* **Work order**
Every line of the entries below from the one containing "Cu2GaAlS4 (I-42m), relaxed in r2SCAN+D3(BJ)-ATM" to the one containing "in r2SCAN (our", both ends included, must be written out exactly. No other line belongs in the answer.
>>>>
Relaxed structures: Cu2GaAlS4

In Cu2GaAlS4, every Al atom was replaced by B, Sc or Tl. Each began in the structure of Cu2GaAlS4, and the atoms and the lattice relaxed within its symmetry.

Cu2GaAlS4 (I-42m), relaxed in LDA (GPAW):
{"group": "I-42m", "cell": {"a": 5.206, "c": 10.502}, "sites": [["Al", "2b", 0, 0, 0.5], ["Cu", "4d", 0, 0.5, 0.25], ["Ga", "2a", 0, 0, 0], ["S", "8i", 0.247, 0.247, 0.6283]]}

Cu2GaAlS4 (I-42m), relaxed in r2SCAN+D3(BJ)-ATM (our DFT code):
{"group": "I-42m", "cell": {"a": 5.231, "c": 10.659}, "sites": [["Al", "2b", 0, 0, 0.5], ["Cu", "4d", 0, 0.5, 0.25], ["Ga", "2a", 0, 0, 0], ["S", "8i", 0.2478, 0.2478, 0.6253]]}

Cu2GaBS4 (I-42m), relaxed in PBEsol (our DFT code):
{"group": "I-42m", "cell": {"a": 4.981, "c": 10.259}, "sites": [["B", "2b", 0, 0, 0.5], ["Cu", "4d", 0, 0.5, 0.25], ["Ga", "2a", 0, 0, 0], ["S", "8i", 0.2177, 0.2177, 0.6167]]}

Cu2GaBS4 (I-42m), relaxed in LDA (GPAW):
{"group": "I-42m", "cell": {"a": 4.959, "c": 10.151}, "sites": [["B", "2b", 0, 0, 0.5], ["Cu", "4d", 0, 0.5, 0.25], ["Ga", "2a", 0, 0, 0], ["S", "8i", 0.2167, 0.2167, 0.6175]]}

Cu2GaScS4 (I-42m), relaxed in PBEsol (our DFT code):
{"group": "I-42m", "cell": {"a": 5.458, "c": 10.32}, "sites": [["Cu", "4d", 0, 0.5, 0.25], ["Ga", "2a", 0, 0, 0], ["S", "8i", 0.2368, 0.2368, 0.1328], ["Sc", "2b", 0, 0, 0.5]]}

Cu2GaScS4 (I-42m), relaxed in LDA (GPAW):
{"group": "I-42m", "cell": {"a": 5.414, "c": 10.267}, "sites": [["Cu", "4d", 0, 0.5, 0.25], ["Ga", "2a", 0, 0, 0], ["S", "8i", 0.2385, 0.2385, 0.1336], ["Sc", "2b", 0, 0, 0.5]]}

Cu2GaTlS4 (I-42m), relaxed in PBEsol (our DFT code):
{"group": "I-42m", "cell": {"a": 5.465, "c": 10.672}, "sites": [["Cu", "4d", 0, 0.5, 0.25], ["Ga", "2a", 0, 0, 0], ["S", "8i", 0.2282, 0.2282, 0.1386], ["Tl", "2b", 0, 0, 0.5]]}

Cu2GaTlS4 (I-42m), relaxed in LDA (GPAW):
{"group": "I-42m", "cell": {"a": 5.411, "c": 10.62}, "sites": [["Cu", "4d", 0, 0.5, 0.25], ["Ga", "2a", 0, 0, 0], ["S", "8i", 0.2305, 0.2305, 0.1389], ["Tl", "2b", 0, 0, 0.5]]}

Cu2GaTlS4 (I-42m), relaxed in r2SCAN+D3(BJ)-ATM (our DFT code):
{"group": "I-42m", "cell": {"a": 5.482, "c": 10.701}, "sites": [["Cu", "4d", 0, 0.5, 0.25], ["Ga", "2a", 0, 0, 0], ["S", "8i", 0.2276, 0.2276, 0.1369], ["Tl", "2b", 0, 0, 0.5]]}

Cu2GaScS4 (I-42m), held on the lattice of Cu2GaAlS4, relaxed in r2SCAN (our DFT code):
{"group": "I-42m", "cell": {"a": 5.25, "c": 10.704}, "sites": [["Cu", "4d", 0, 0.5, 0.25], ["Ga", "2a", 0, 0, 0], ["S", "8i", 0.2361, 0.2361, 0.1319], ["Sc", "2b", 0, 0, 0.5]]}

Cu2GaScS4 (I-42m), held on the lattice of Cu2GaAlS4, relaxed in PBEsol (our DFT code):
{"group": "I-42m", "cell": {"a": 5.235, "c": 10.587}, "sites": [["Cu", "4d", 0, 0.5, 0.25], ["Ga", "2a", 0, 0, 0], ["S", "8i", 0.2369, 0.2369, 0.1333], ["Sc", "2b", 0, 0, 0.5]]}

Cu2GaScS4 (I-42m), held on the lattice of Cu2GaAlS4, relaxed in LDA (GPAW):
{"group": "I-42m", "cell": {"a": 5.206, "c": 10.502}, "sites": [["Cu", "4d", 0, 0.5, 0.25], ["Ga", "2a", 0, 0, 0], ["S", "8i", 0.2389, 0.2389, 0.1341], ["Sc", "2b", 0, 0, 0.5]]}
<<<<
* **Solution**
Cu2GaAlS4 (I-42m), relaxed in r2SCAN+D3(BJ)-ATM (our DFT code):
{"group": "I-42m", "cell": {"a": 5.231, "c": 10.659}, "sites": [["Al", "2b", 0, 0, 0.5], ["Cu", "4d", 0, 0.5, 0.25], ["Ga", "2a", 0, 0, 0], ["S", "8i", 0.2478, 0.2478, 0.6253]]}

Cu2GaBS4 (I-42m), relaxed in PBEsol (our DFT code):
{"group": "I-42m", "cell": {"a": 4.981, "c": 10.259}, "sites": [["B", "2b", 0, 0, 0.5], ["Cu", "4d", 0, 0.5, 0.25], ["Ga", "2a", 0, 0, 0], ["S", "8i", 0.2177, 0.2177, 0.6167]]}

Cu2GaBS4 (I-42m), relaxed in LDA (GPAW):
{"group": "I-42m", "cell": {"a": 4.959, "c": 10.151}, "sites": [["B", "2b", 0, 0, 0.5], ["Cu", "4d", 0, 0.5, 0.25], ["Ga", "2a", 0, 0, 0], ["S", "8i", 0.2167, 0.2167, 0.6175]]}

Cu2GaScS4 (I-42m), relaxed in PBEsol (our DFT code):
{"group": "I-42m", "cell": {"a": 5.458, "c": 10.32}, "sites": [["Cu", "4d", 0, 0.5, 0.25], ["Ga", "2a", 0, 0, 0], ["S", "8i", 0.2368, 0.2368, 0.1328], ["Sc", "2b", 0, 0, 0.5]]}

Cu2GaScS4 (I-42m), relaxed in LDA (GPAW):
{"group": "I-42m", "cell": {"a": 5.414, "c": 10.267}, "sites": [["Cu", "4d", 0, 0.5, 0.25], ["Ga", "2a", 0, 0, 0], ["S", "8i", 0.2385, 0.2385, 0.1336], ["Sc", "2b", 0, 0, 0.5]]}

Cu2GaTlS4 (I-42m), relaxed in PBEsol (our DFT code):
{"group": "I-42m", "cell": {"a": 5.465, "c": 10.672}, "sites": [["Cu", "4d", 0, 0.5, 0.25], ["Ga", "2a", 0, 0, 0], ["S", "8i", 0.2282, 0.2282, 0.1386], ["Tl", "2b", 0, 0, 0.5]]}

Cu2GaTlS4 (I-42m), relaxed in LDA (GPAW):
{"group": "I-42m", "cell": {"a": 5.411, "c": 10.62}, "sites": [["Cu", "4d", 0, 0.5, 0.25], ["Ga", "2a", 0, 0, 0], ["S", "8i", 0.2305, 0.2305, 0.1389], ["Tl", "2b", 0, 0, 0.5]]}

Cu2GaTlS4 (I-42m), relaxed in r2SCAN+D3(BJ)-ATM (our DFT code):
{"group": "I-42m", "cell": {"a": 5.482, "c": 10.701}, "sites": [["Cu", "4d", 0, 0.5, 0.25], ["Ga", "2a", 0, 0, 0], ["S", "8i", 0.2276, 0.2276, 0.1369], ["Tl", "2b", 0, 0, 0.5]]}

Cu2GaScS4 (I-42m), held on the lattice of Cu2GaAlS4, relaxed in r2SCAN (our DFT code):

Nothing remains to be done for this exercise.